* EXERCISE REQUIREMENTS *
1: List every function f(t) in the left column of Table 6.1 in the Laplace transform problem.
2: In the Laplace transform problem, what transform does Table 6.1 give for the unit step u(t)?

* PASSAGE FOR REVIEW *
+++

Question 6.8: Computing a Laplace Transform Find the Laplace transform of ...

Known Quantities: Function to be Laplace-transformed.

Find: F(s)=\mathcal{L}\{f(t)\}.

Schematics, Diagrams, Circuits, and Given Data: f(t)=e^{-a t} u(t).

Assumptions: None.

Analysis: From equation 6.51:

\mathcal{L}[f(t)]=F(s)=\int_{0}^{\infty} f(t) e^{-s t} d t        (6.51)

F(s)=\int_{0}^{\infty} e^{-a t} e^{-s t} d t=\int_{0}^{\infty} e^{-(s+a) t} d t=\left.\frac{1}{s+a} e^{-(s+a) t}\right|_{0} ^{\infty}=\frac{1}{s+a}

Comments: Table 6.1 contains a list of common Laplace transform pairs.

Table 6.1 Laplace transform pairs
\begin{array}{ll} \hline {\boldsymbol{f}(\boldsymbol{t})} & \boldsymbol{F}(\boldsymbol{s}) \\\hline\delta(t) (\text{unit impulse}) & 1 \\\\u(t) (\text{unit step}) & \frac{1}{s}\\ \\e^{-a t} u(t) & \frac{1}{s+a}\\ \\\sin \omega t u(t) & \frac{\omega}{s^2+\omega^2}\\ \\\cos \omega t u(t) & \frac{s}{s^2+\omega^2} \\\\e^{-a t} \sin \omega t u(t) & \frac{\omega}{(s+a)^2+\omega^2}\\ \\e^{-a t} \cos \omega t u(t) & \frac{s+a}{(s+a)^2+\omega^2} \\\\t u(t) & \frac{1}{s^2} \\ \hline\end{array}

+++

* EXTRACTED INFORMATION *

HSE06+D3 run on SnPtS2Se2 [C2/m] finished: mean spacing of the layers = 5.796 Å
r2SCAN+D4 run on Mg2CdZn3S6 [Cm], neutral point defect V(Zn) (site 1 of 3), simulation box of 48 atoms (remark: doubtful: the moment doesn't fit the electron count, so bands are partly filled on this k-mesh) finished: net spin moment of the cell = 1.747 μB, largest spin moment on one atom = 0.264 μB
HSE run on TiCuAl2 [R-3m], (11-20) surface, 4.2 Å film finished: density of states within about 0.2 eV of the Fermi level = 0.487 states/eV per atom
GGA-PBEsol run on SnSi6C [Cm], (010) surface, 5.5 Å thick film (remark: doubtful: the gap is so narrow that the bands may be crossed or inverted) finished: computed band gap = 0.13 eV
| Formula | Space group | Method | Result |
|---|---|---|---|
| AuAg3Ca3 | R-3, #148 | r2SCAN | electrons per atom (filled shells, Ag 4d) 9.9; band centre from the Fermi level (filled shells, Ag 4d) -5.02 eV; electrons per atom (filled shells, Au 5d) 9.8; band centre from the Fermi level (filled shells, Au 5d) -4.84 eV |
| In4Ca5Ge | P4/mmm, #123 | r2SCAN | electrons per atom (filled shells, In 5s) 1.6; band centre from the Fermi level (filled shells, In 5s) -5.31 eV; electrons per atom (filled shells, In 5p) 2.7; band centre from the Fermi level (filled shells, In 5p) -1.62 eV; electrons per atom (filled shells, Ge 4s) 1.8; band centre from the Fermi level (filled shells, Ge 4s) -8.15 eV |
| Sn13Ru2 | P-1, #2 | r2SCAN | electrons per atom (filled shells, Ru 4d) 7.6; band centre from the Fermi level (filled shells, Ru 4d) -2.44 eV; electrons per atom (filled shells, Sn 5s) 1.5; band centre from the Fermi level (filled shells, Sn 5s) -7.10 eV; electrons per atom (filled shells, Sn 5p) 2.4; band centre from the Fermi level (filled shells, Sn 5p) -3.44 eV |
| Pd3SbP | P21/c, #14 | r2SCAN | electrons per atom (filled shells, P 3p) 3.5; band centre from the Fermi level (filled shells, P 3p) -5.18 eV |
| RhCoTiHf | F-43m, #216 | r2SCAN | electrons per atom (filled shells, Rh 4d) 8.2; band centre from the Fermi level (filled shells, Rh 4d) -3.74 eV |
| RhNiBi2O6 | P21/c, #14 | r2SCAN+U | electrons per atom (filled shells, Bi 6s) 1.8; band centre from the Fermi level (filled shells, Bi 6s) -8.96 eV; electrons per atom (filled shells, Bi 6p) 1.3; band centre from the Fermi level (filled shells, Bi 6p) -4.67 eV; electrons per atom (filled shells, Ni 3d) 8.2; band centre from the Fermi level (filled shells, Ni 3d) -3.77 eV |
| Cs2ZnBr4 | Pnma | r2SCAN+rVV10 | electrons per atom (filled shells, Cs 5p) 6.0; band centre from the valence band top (filled shells, Cs 5p) -6.61 eV; electrons per atom (filled shells, Zn 3d) 10; band centre from the valence band top (filled shells, Zn 3d) -5.26 eV; electrons per atom (filled shells, Br 4p) 5.7; band centre from the valence band top (filled shells, Br 4p) -1.06 eV |
| La2NBr2F | Ibam | r2SCAN | electrons per atom (filled shells, Br 4p) 5.4; band centre from the valence band top (filled shells, Br 4p) -2.52 eV; electrons per atom (filled shells, F 2p) 5.5; band centre from the valence band top (filled shells, F 2p) -5.24 eV |
| AuSc3Si3 | Pnma, #62 | r2SCAN | electrons per atom (filled shells, Sc 3d) 2.0; band centre from the Fermi level (filled shells, Sc 3d) -2.11 eV; electrons per atom (filled shells, Au 5d) 9.5; band centre from the Fermi level (filled shells, Au 5d) -6.10 eV; electrons per atom (filled shells, Si 3p) 3.2; band centre from the Fermi level (filled shells, Si 3p) -3.68 eV |
| CuAc4LiO8 | Cmmm, #65 | r2SCAN | electrons per atom (filled shells, Cu 3d) 9.1; band centre from the valence band top (filled shells, Cu 3d) -3.40 eV; electrons per atom (filled shells, Ac 6d) 1.1; band centre from the valence band top (filled shells, Ac 6d) -1.90 eV; electrons per atom (filled shells, Ac 5f) 0.4; band centre from the valence band top (filled shells, Ac 5f) -1.34 eV |
| Fe2AgS3 | P21/c, #14 | r2SCAN | electrons per atom (filled shells, Ag 4d) 9.8; band centre from the valence band top (filled shells, Ag 4d) -3.36 eV; electrons per atom (filled shells, Fe 3d) 6.3; band centre from the valence band top (filled shells, Fe 3d) -3.32 eV; electrons per atom (filled shells, S 3p) 4.9; band centre from the valence band top (filled shells, S 3p) -3.41 eV |
| SrTlRbCl6 | P-31c, #163 | r2SCAN+rVV10 | electrons per atom (filled shells, Rb 4p) 6.0; band centre from the valence band top (filled shells, Rb 4p) -7.97 eV; electrons per atom (filled shells, Tl 6s) 1.0; band centre from the valence band top (filled shells, Tl 6s) -5.21 eV; electrons per atom (filled shells, Tl 6p) 1.3; electrons per atom (filled shells, Cl 3p) 5.6 |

- Ba2CN2I2 [C2/m], neutral I-on-C antisite, 28-atom cell, from the pure elements: PBEsol defect formation enthalpy ΔH$_f$ 5.2 eV
- Ti$_3$TaNb, thin (110)-oriented layer, ~10 Å thick, indexed on the ordered crystal's axes, outermost Nb replaced by Sc: HSE06 calculated E$_g$ 0.0 eV
- Zn$_4$SSe$_3$(010) slab [Cm], 5.9 Å thick layer: r²SCAN calculated E$_g$ 2.6 eV
- Ag$_3$Te [Pm$\bar{3}$m], V$_\text{Ag}^{0}$ center, 32-atom simulation cell, Ag-rich chemical potentials: HSE06 (remark: doubtful: it includes the strain energy of another functional's geometry) defect formation enthalpy ΔH$_f$ 0.1 eV
- SrPtZn(11$\bar{2}$0) slab [P$\bar{6}$m2], 4.3 Å thick layer: r2SCAN+rVV10 vacuum work function 3.0 eV
- LiPdH(110) slab [P4/mmm], 9.7 Å thick layer: WC (remark: doubtful) vacuum work function 3.1 eV
- MgYPt2 [P4/mmm], (110) surface, 7.3 Å film: TM (remark: doubtful: it includes the strain energy of another functional's geometry) surface energy γ 1.3 J/m^2
- Na$_2$LiRh$_3$S$_6$ [R$\bar{3}$]: SOGGA ΔE$_f$ -0.8 eV per atom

First-principles data

HISS run on Ta2WMoO11 (R3m), 2D slab, 2 layers thick finished: theoretical smallest valence-to-conduction band gap at the same k-point = 4.885 eV
PBEsol run on Pb3Sn2Se5, slab model of the (010) surface, thickness ≈ 9 Å, indexed as {100} in the underlying cubic cell, Mg substituted for the outermost Sn finished: theoretical smallest valence-to-conduction band gap at the same k-point = 0.454 eV
HSE06 run on In5PAs2Sb2 (I-4m2), (100) facet, 4.4 Å thick finished: theoretical smallest valence-to-conduction band gap at the same k-point = 1.518 eV
GAM run on SbSeCl (P6_3mc), 2D slab, 2 layers thick finished: theoretical smallest valence-to-conduction band gap at the same k-point = 0.944 eV
HSE06 run on Cd2HgSe2Te (Cm), (010) facet, 8.8 Å thick finished: theoretical smallest valence-to-conduction band gap at the same k-point = 1.832 eV
HSE06 run on InAl2Sb3 (Cc), (010) facet, 13.3 Å thick finished: theoretical smallest valence-to-conduction band gap at the same k-point = 1.665 eV
HSE12 run on CuIn2AsTe2 (I-4m2), (100) facet, 8.7 Å thick finished: theoretical smallest valence-to-conduction band gap at the same k-point = 1.109 eV
r2SCAN run on In2Ga2AlAs5 (I-4m2), (100) facet, 6.2 Å thick finished: theoretical smallest valence-to-conduction band gap at the same k-point = 1.014 eV
HISS+SOC run on Ga4Se3S (Pmc2_1), 2D slab, 1 monolayer finished: theoretical smallest valence-to-conduction band gap at the same k-point = 3.318 eV
vdW-DF-C09 run on Sc4TiO4Se4 (C2/m) (remark: doubtful: the gap is so narrow that the bands may be crossed or inverted) finished: theoretical smallest valence-to-conduction band gap at the same k-point = 0.151 eV
r2SCAN+rVV10 run on Tl2HgSnTe4 (I-42m), (100) facet, 16.8 Å thick finished: theoretical smallest valence-to-conduction band gap at the same k-point = 1.059 eV
r2SCAN+D3(BJ) run on ScI3 (R-3), sheet, 2 layers finished: theoretical smallest valence-to-conduction band gap at the same k-point = 2.614 eV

DFT results

TlSe-type In0.5Ga0.5Se (I4/mcm), ε_biax = -0.75% in the (110) plane by r²SCAN => volume 25.9 Å³/atom
cobalt copper cadmium nitride (Co3Cu3Cd2N2) (P-4m2) by PET-OMat-S (machine-learned potential) => volume 11.9 Å³/atom
AgAlSeS (I212121) by PET-OMat-S+D3(BJ) (machine-learned potential) => volume 22.4 Å³/atom
molybdenum carbide (Mo6C5) (C2/m) by LAK => volume 11.7 Å³/atom
Ta-Cu compound TaCu (Pm-3m), initial structure: CsCl type by ADP (force field) => volume 16.0 Å³/atom
AlGaP2 (P4/mmm) by PBEsol => volume 16.3 Å³/atom
SnGa4Se7 (Pc) by r²SCAN => volume 27.1 Å³/atom [measured: volume 26.25 Å³/atom (293 K, diffraction)]
tantalum tin sulfide (Ta3SnS6) (P63/mcm), ε_biax = +1% in the (11-20) plane by SevenNet-0 (machine-learned potential) => volume 22.0 Å³/atom
iron tantalum oxide (Fe4Ta2O9) (P-3c1), ε_biax = -0.75% in the (0001) plane by PBE => volume 11.2 Å³/atom
HfZrSi3 (Cc) by PBE => volume 16.5 Å³/atom
vanadium tungsten carbide (VWC) (P3m1) by PBE => volume 11.8 Å³/atom
Nb-Mo-Co compound Nb3Mo3Co7 (R3m), -1% [0001] uniaxial strain by MACE-MPA-0 (machine-learned potential) => volume 13.1 Å³/atom
Fe-Pt-Ni compound FePtNi (P3m1), ε_biax = +1% in the (0001) plane by PW91 => volume 13.4 Å³/atom
lanthanum lead tin oxide (La2PbSnO6) (R-3), ε_biax = -1% in the (0001) plane by MACE-MPA-0+D3(BJ) (machine-learned potential) => volume 16.0 Å³/atom
hafnium aluminum nitride (Hf4AlN3) (P63/mmc) by PW91 => volume 13.8 Å³/atom
NbZrO4 (P4/mmm) by MACE-MPA-0 (machine-learned potential) => volume 11.0 Å³/atom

Computed values

According to r2SCAN+rVV10, the reaction Si-O + NH3 → Si-NH2 + H-O of one molecule with one Si-O bond in amorphous Al2SiO5 (at one 1.61 Å bond picked as typical, with the attacked Si bonded to 4 O, and the leaving O to 1 Si and 1 Al at an angle of 150° to the bond, in the product) (remark: a learned potential made the glass; other bonds change too; the attacked bond doesn't fully break) has a Bader charge of the attacked Si of 3.23 e, a Bader charge of the leaving O of -1.54 e, a Bader charge of the molecule's N of -1.62 e and a Bader charge of the transferred H of 0.67 e.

+++

* RESPONSES TO THE EXERCISE *
1: δ(t) (unit impulse); u(t) (unit step); e^{-at} u(t); sin ωt u(t); cos ωt u(t); e^{-at} sin ωt u(t); e^{-at} cos ωt u(t); t u(t)

2: 1/s